Verse 19 calls us to pursue. Not to pursue judgement on another, not to pursue envy or jealousy, but to pursue peace and mutual upbuilding. Sometimes in life, a Christian friends holiness matters more than your freedom. Being peaceful with them and finding the ways to build them up rather than judging them for doing something that you don’t like is what we need to do. Even if they aren’t doing anything, finding ways to pursue peace and loving on a friend is what we should be doing. It always ends well.
As we come to these last four verses in the chapter, think about all that we have talked about. In verse 20, Paul says to not destroy the work of God. The work of God is probably talking about the building of the Christian community that was being done. There has been a lot of work done in this college ministry and Austin has done an amazing job with everything since he has gotten here. Now imagine if someone came in here and there mission was to destroy what God has done here. That upbuilding that we are told to pursue in verse 19, well this is the opposite of that.

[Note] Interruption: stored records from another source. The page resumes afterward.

# Predictions of a model fitted to DFT for materials that may not exist (not calculations)

monoclinic Sc₈TeS₁₀O (Pm, #6) / ML-DFT (r2SCAN) / static dielectric constant κ 21.0
monoclinic TlNbO₂F₂ (Pc, #7) / ML-r2SCAN0 / static dielectric constant κ 34.0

Ta$_2$Ca$_4$O$_9$ [#14], titanium-for-tantalum substitution ($\mathrm{Ti_{Ta}}$) / ML-HSE (remark: further charges may be stable) / E(0/-1) - E$_{VBM}$ 1.19 eV
Ta2Ga3Al4 [C2/m] / ML-r²SCAN / predicted electronic band gap 0.00 eV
Estimates, from a fitted model

# ML-estimated thermal conductivity κ [W/(m K)]
Ca2TiO4 | 3.25
Mg₂Ge₀.₉Si₀.₁ | 4.26
LaCu4P12 (space group Im-3) | 3.40
Bi2S2.71Te0.29 | 0.70
Co₀.₂Ca₀.₈O | 4.68
IrCo₀.₈Rh₀.₂Sb₂ | 10.9
Sr₂SeO₅ (space group C2/c, #15) | 1.70
NaLuMo₂O₈ (space group C2/c, #15) | 2.79
Au₅Er | 37.8
Zr1.12Ir0.833Rh0.147Ni0.9 | 8.2
As2Au | 15.0
Eu₂Se₃O₁₂ | 3.16
Cd₀.₅₃Mn₀.₄₇Te (space group F4̄3m, #216) | 1.98
Mn₅PPd₂ | 6.9
Sr(HO)2 | 8.1
Si0.99Ge0.01 | 64
MnSiAg₃F₉ | 0.84
NdPSe2O | 1.49
Mg₂Ge₀.₉₅Zr₀.₀₅S₄ | 1.87
Ho₉Nd₃La₂S₂₁ | 1.23
GaAs₀.₇₈P₀.₂₂ (space group F4̄3m, #216) | 13.7
Zr₂NiO₅ | 4.06
V₄SiTe₄ | 1.78
Ca₂BaAs₂ | 3.05
PtInZn2 | 42.6
Mg₆SeS₅ | 3.65
Bi₃Fe₄TbO₁₂ | 2.43
Zr₀.₀₁Ti₀.₉₉₇S₂ | 5.8
Cd₀.₈₈Zn₀.₁₂Te | 2.47
ZnAl₂ | 139
RbCo2F5 | 2.01
PtZr₅Sb₃ | 7.8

A fitted model's guesses

formula; space group; case; theory; remark; result
AlAs/Ga0.75In0.25As heterojunction, pseudomorphic on GaAs(001); -; -; ML-HSE06 + SOC; this method failed a lab check; electron barrier from the first layer into the second -0.3 eV
melt-quenched amorphous germanium magnesium oxide (Ge0.84Mg0.16O1.84); -; -; ML-DFT (r2SCAN); a learned potential made the glass; formation energy -2.2 eV/atom
Pd2As on 6H-SiC(000-1); -; -; ML-DFT (r2SCAN); -; interface energy 1.0 J/m²
Zn12Hg3Ge2Te3S15; Pm, No. 6; -; ML-r²SCAN+rVV10; -; mean electron effective mass 0.25 electron masses
melt-quenched amorphous aluminum zirconium silicon oxide (Al0.82Zr0.13Si0.05O1.59); -; -; ML-r²SCAN+rVV10; a learned potential made the glass; density 3.5 g/cm³
LaCa2Mg; P42/m, No. 84; -; ML-DFT (r2SCAN); -; plasma frequency 2.0 eV
CaTi6VN8; Fm-3m, No. 225; (100) slab; ML-DFT (r2SCAN); -; work function 2.5 eV
Be2Sn2AsP3; I-4m2; Be migration by the vacancy mechanism, charge: 2, path: the easiest; ML-r²SCAN on a learned potential's paths; -; migration barrier 2.1 eV
Y4InTeSe2; P2/m, No. 10; -; ML-r²SCAN+rVV10; -; plasma frequency 3.3 eV
Sr6La3Cu3Zr3O20; Cm, No. 8; -; ML-DFT (r2SCAN); -; mean electron effective mass 1.8 electron masses
Ti2Mn3Zn9Ir2O11; Cmcm, No. 63; (130) slab; ML-RPBE; -; adsorption energy of H by RPBE -0.4 eV
In2LaSbTe4; P2/m, No. 10; -; ML-r²SCAN+rVV10; -; plasma frequency 1.1 eV
Tl2Pa3Se6; C2/m, No. 12; -; ML-r²SCAN+rVV10; -; predicted band gap 0.0 eV
KrF2(112) with a TiSe2(0001) overlayer; -; -; ML-r²SCAN+rVV10 with HSE06 band edges; this method failed a lab check; electron barrier 0.7 eV
Fe; I-43m; dilute Ru solute; ML-DFT (r2SCAN); -; heat of solution from its element 0.2 eV
ZrCuZnSe2; P3m1; -; ML-r²SCAN+U; -; bulk modulus 66 GPa
ZrRhP; Pnma, No. 62; -; ML-hybrid DFT (HSE06); -; predicted band gap 0.0 eV
film of Sn(100) on VN(110); -; -; ML-r²SCAN+rVV10; this method failed a lab check; work of separation 1.8 J/m²
CaSi/diamond(001); -; -; ML-r²SCAN with HSE06 band edges; this method failed a lab check; electron barrier 4.2 eV
CeCa(AsO4)2; P-3m1, No. 164; -; ML-r²SCAN+U; -; formation energy -2.4 eV per atom
TiSb3Pb2O9; Pmn21, No. 31; -; ML-r²SCAN+U; -; predicted band gap 1.2 eV
Rb3CeBi2Se6; C2/m, No. 12; -; ML-r²SCAN and r²SCAN+rVV10; -; static dielectric constant 20
Dy2RhSi3; P63/mmc; -; ML-DFT (r2SCAN); without LO-TO splitting; highest zone-center phonon frequency 438 cm⁻¹
Al2GaBTeSe2S; C2; -; ML-r²SCAN+rVV10; -; formation energy -0.6 eV per atom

Moving on, Paul tells us in verse 21 that we are not do to anything to make a brother stumble and in verse 22 he tells us that we need to keep our faith to ourselves. If we keep our faith to ourselves and focus on the main thing which is pursuing love, peace, encouraging and building up others, we will have no reason to pass judgement on the one who abstains from other things and will therefore not be a stumbling block to others.
An encouragement for you guys from this last point is to use your influence to build up, not break down. Every believer has influence. Your words, actions, choices, posts. They all have weight. Use all of those to strengthen other fellow believers not break them down. We are all united as God’s children and we should be building each other up. What you model matters more than what you argue.
Conclusion
Conclusion
As I conclude, I know that was a lot. It is not easy to cover a chapter and a half in half an hour but I am so thankful for the opportunity. I highly encourage you guys to read Romans 13:8-14 and Romans 14 for yourself because there is so much great truth in these two chapters.

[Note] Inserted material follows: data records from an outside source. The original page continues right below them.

Estimates, from a fitted model

For each compound: ML-estimated average atomic volume [Å^3]; ML-estimated formation enthalpy [eV per atom]; ML-estimated α_L [10⁻⁶/K]
Al2SbSe4 26.6 -0.79 14.3
Cs2Sn0.6Ge1.4S5 30.9 -0.97 23.9
La0.7Y0.3CoO3 11.03 -2.59 10.7
W2P 14.28 -0.26 7.2
Rb2Si3HfO9 14.73 -3.16 10.1
Sn3CoNd (No. 107) 22.6 -0.50 14.4
GaH10N2O4F2 8.17 -1.16 24.0
MnLaSbSe 27.2 -1.27 12.8
CsHgC3N3 24.6 0.18 24.1
Zn4Sm8Sr5O21 14.04 -3.21 12.5
Mo2FeNO8F4 14.00 -1.81 16.8
ZrH12N6Br3C2 12.47 -0.41 27.9
AlSm3O6 (No. 36) 13.97 -3.75 9.3
LaNaP2S6 22.7 -1.17 17.3
TiTeS 23.0 -1.13 16.0
Ge0.19TePb0.81 32.1 -0.32 20.6
Fe2H12C5N2O18 9.81 -1.10 21.4
Bi5SnH8Cl3NO 18.45 -0.40 23.5
NaPH3NSe3 18.74 -0.43 25.6
Mn2H5C3Cl2O2F5 13.12 -1.42 21.0
Ag2RbSbSe4 29.2 -0.42 19.4
MgB2F8 12.09 -3.32 22.8
MnC6O2N4H5S 12.32 -0.29 19.8
NaH6Se6 18.76 -0.21 30.0
Sm2VO8P 13.09 -3.23 5.3
Ta3Gd7O18 13.53 -3.65 8.7
NaMgP2H5C2O6 10.22 -1.60 19.4
PPd2 14.28 -0.52 14.2
Sb1.94V0.06O3 16.54 -1.49 13.5
Sr4Al2H22CO20 9.45 -1.78 21.2
Cr2KNdO8 (No. 14) 15.14 -2.34 15.0
Li3Si3SnO9F (No. 12) 11.48 -2.82 10.8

A fitted model's guesses for possibly hypothetical materials

A neutral scandium vacancy (V_Sc) in Sc24In5Si14Au7 (P4/mmm) (Sc-rich regime) was studied in ML-r²SCAN, where its formation energy equals 1.6 eV.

compound; space group; system; theory; surface energy [J/m2]
Li2LaNb2O7; I4/mmm; (101) surface; ML-r2SCAN; 0.9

I want to recap each passage really quick because we went over a lot. In Romans 13, we are called to love our neighbor because that is what fulfills the law. Making love our foundation should be what we are doing. We know that love does no wrong and we should be asking ourselves how we can show the love of God to the people that we meet every day. Remember, love looks like being a light in a dark world. Whether that be on campus or in your workplace. Show this world the love of Jesus Christ.
At the start of Romans 14, Paul says that even though we may not agree on some secondary issues as Christians, that does not give us the right to judge another Christian brother or sister. We are not called to be the judge but to be a servant of the one true judge and love all of God’s children no matter what secondary opinions they may have. If you are trying to do God’s job for Him, you have lost sight. Keep the main thing the main thing which is the good news.
Then, in the second half of Romans 14, Paul points out that even if you are right over a conflict, you should not be grieving a Christian brother or sister over it. You are supposed to resort back to the love and treat the other believers if they are wrong with care and show them kindly why they are wrong. Use your influence to build up and not break down. Let what you say and do reflect a God of love, mercy, and grace.